I don't think the $entry needs everything to be escaped. (I got rid of
your metaquote entry and my share/xml/catalog became 0 bytes because og
gawk syntax errors.)

My awk pocket refernce tells me that \/ for literal slash is for regular
expressions -- so not needed for printing strings.
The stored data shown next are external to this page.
Computed values

W3MoS4Se4 (Pmm2), +1% biaxial strain in the (010) plane / PBE+D3(BJ) / volume 19 Å³ per atom
WS3 (P6/mmm), at 4 GPa / GFN1-xTB (tight binding) / density of states within about 0.4 eV of the Fermi level 0.290 states/eV per atom
BaAg₂Ga (R-3m), +1.5% biaxial strain in the (0001) plane / DFT-PBEsol / density of states within about 0.2 eV of the Fermi level 0.579 states/eV per atom / energy relative to the unstrained cell 4.123 meV/atom / mean in-plane stress, positive in tension 1.630 GPa
Cs₂AuInCl₆ (P4/mmm) / DFT-PBEsol / formation energy -1.3 eV per atom
PbMgFeH₆ (F-43m) / DFT-PBEsol / volume 9 Å³ per atom
CoZn5O6 (P3m1), +1% biaxial strain in the (0001) plane / DFT-PBEsol / magnetic moment 0.3 μB per atom
Sr₂PtTeO₆ (I4/m), +1.5% biaxial strain in the (100) plane / SevenNet-l3i5 (machine-learned potential) / volume 14 Å³ per atom
ScBiO₃ (R32) / DFT-PBEsol / volume 14 Å³ per atom; vs experiment: ScBiO3 (C2): volume 13.73 Å³/atom (diffraction)
W₄Se₃Te₅ (Pm), +1% biaxial strain in the (001) plane / PBE+D3(BJ) / volume 23 Å³ per atom
zinc-blende SiGe (F-43m), -1.5% biaxial strain in the (001) plane / Tersoff (force field) / energy relative to the unstrained cell 4.678 meV/atom / mean in-plane stress, positive in tension -2.380 GPa
Zr₂Nb₂MoC₅ (R-3m) / PET-OMat-S (machine-learned potential) / lowest optical phonon at the zone centre (negative if imaginary) 70.99 cm⁻¹
SbNbO₄ (Cmmm) / DFT-PBEsol / lattice constant a 7.025 Å / lattice constant b 7.139 Å / lattice constant c 3.181 Å / density 5.800 g/cm³ / mean distance to the nearest neighbour 2.026 Å / shortest distance from Nb to its first shell of neighbours 1.947 Å; vs experiment: SbNbO4 (stibiocolumbite, Pna21): density 5.68 g/cm³ (calculated from unit cell, X-ray)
Calculated properties

The neutral carbon interstitial in trigonal Ni<sub>2</sub>H (nickel hydride) (space group P-3m1) (27-atom host supercell) was studied in PBEsol, where its density of states within about 0.4 eV of the Fermi level equals 1.032 states/eV per atom, its net spin moment of the cell equals 0.000 μB and its largest spin moment on one atom equals 0.000 μB.

Within r2SCAN, a neutral H interstitial in Sc4Pt3Ag (space group R-3m) (32-atom cell) is found to have a largest shift of a host atom of 0.203 Å.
DFT results

When Zn2NF (Pna21) is calculated with r2SCAN meta-GGA, the upper limit of the phonon spectrum is 809 cm^-1, the maximum longitudinal phonon frequency at the Gamma point is 809 cm^-1, the average phonon frequency is 291 cm^-1, the Debye characteristic temperature from the first moment of the phonon spectrum is 559 K, the max. phononic bandgap width is 171 cm^-1 and the zero-point vibrational energy is 54.2 meV per atom.
We ran r²SCAN+rVV10 on monoclinic BaSnS₂ (Pm) (at 300 K) and found that its phonon frequency at 50% of cumulative κ_lat (grain size 100 nm) is 58 cm^-1 and its phonon frequency at 90% of cumulative κ_lat (grain size 100 nm) is 155 cm^-1.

We ran r2SCAN on FeRhIr2 [I-4m2] and found that its elastic constant (C11) is 416 GPa, its elastic constant (C12) is 238 GPa, its elastic constant (C13) is 207 GPa, its elastic constant (C33) is 470 GPa, its elastic constant (C44) is 201 GPa and its elastic constant (C66) is 202 GPa.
First-principles data

Task: estimate the HSE06 result for Lu2Mg [P63/mmc].
Answer: frequency of the lowest Γ-point optical mode (negative values denote imaginary frequencies) 19.63 cm^-1

Task: estimate the PBEsol result for PbAg₂GeCl₆ [R3].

\\ literal backslash and \" literal doublequote (for strings) should be
enough.

So I believe the fix is to have two different quotemeta() functions: one
for regex and one for printing.

The following worked for me using both gawk and mawk.

-    quotemeta entry
+    quotemeta2 entry

...

+# for printing strings only
+quotemeta2() {
+    qm_var="$1"
+    eval qm_value=\"\$$qm_var\"
+
+    qm_char='-e s|\\|\\\\|g'
+    qm_char="$qm_char -e s/\\\"/\\\\\"/g"
+#    qm_char="$qm_char -e s/\?/\\\?/g"
+#    qm_char="$qm_char -e s/\*/\\\*/g"
+
+    qm_value="`echo $qm_value | sed $qm_char`"
+    eval $qm_var=\"\$qm_value\"
+}

It worked fine for the +INSTALL script and I tested like:

$ xmlcatmgr -c /usr/share/xml/catalog add system "http://\backslash\"\"" and\\this
entry is now <system systemId=\"http://\\backslash\"\"\" uri=\"and\\this\" />

And my catalog next contained:
  <system systemId="http://\backslash""" uri="and\this" />

I tested the about example with gawk and mawk.

So it appears the backslashes are properly quoted too (for the awk
expression)

Hope the idea above works for you.

   Jeremy C. Reed
   http://bsd.reedmedia.net/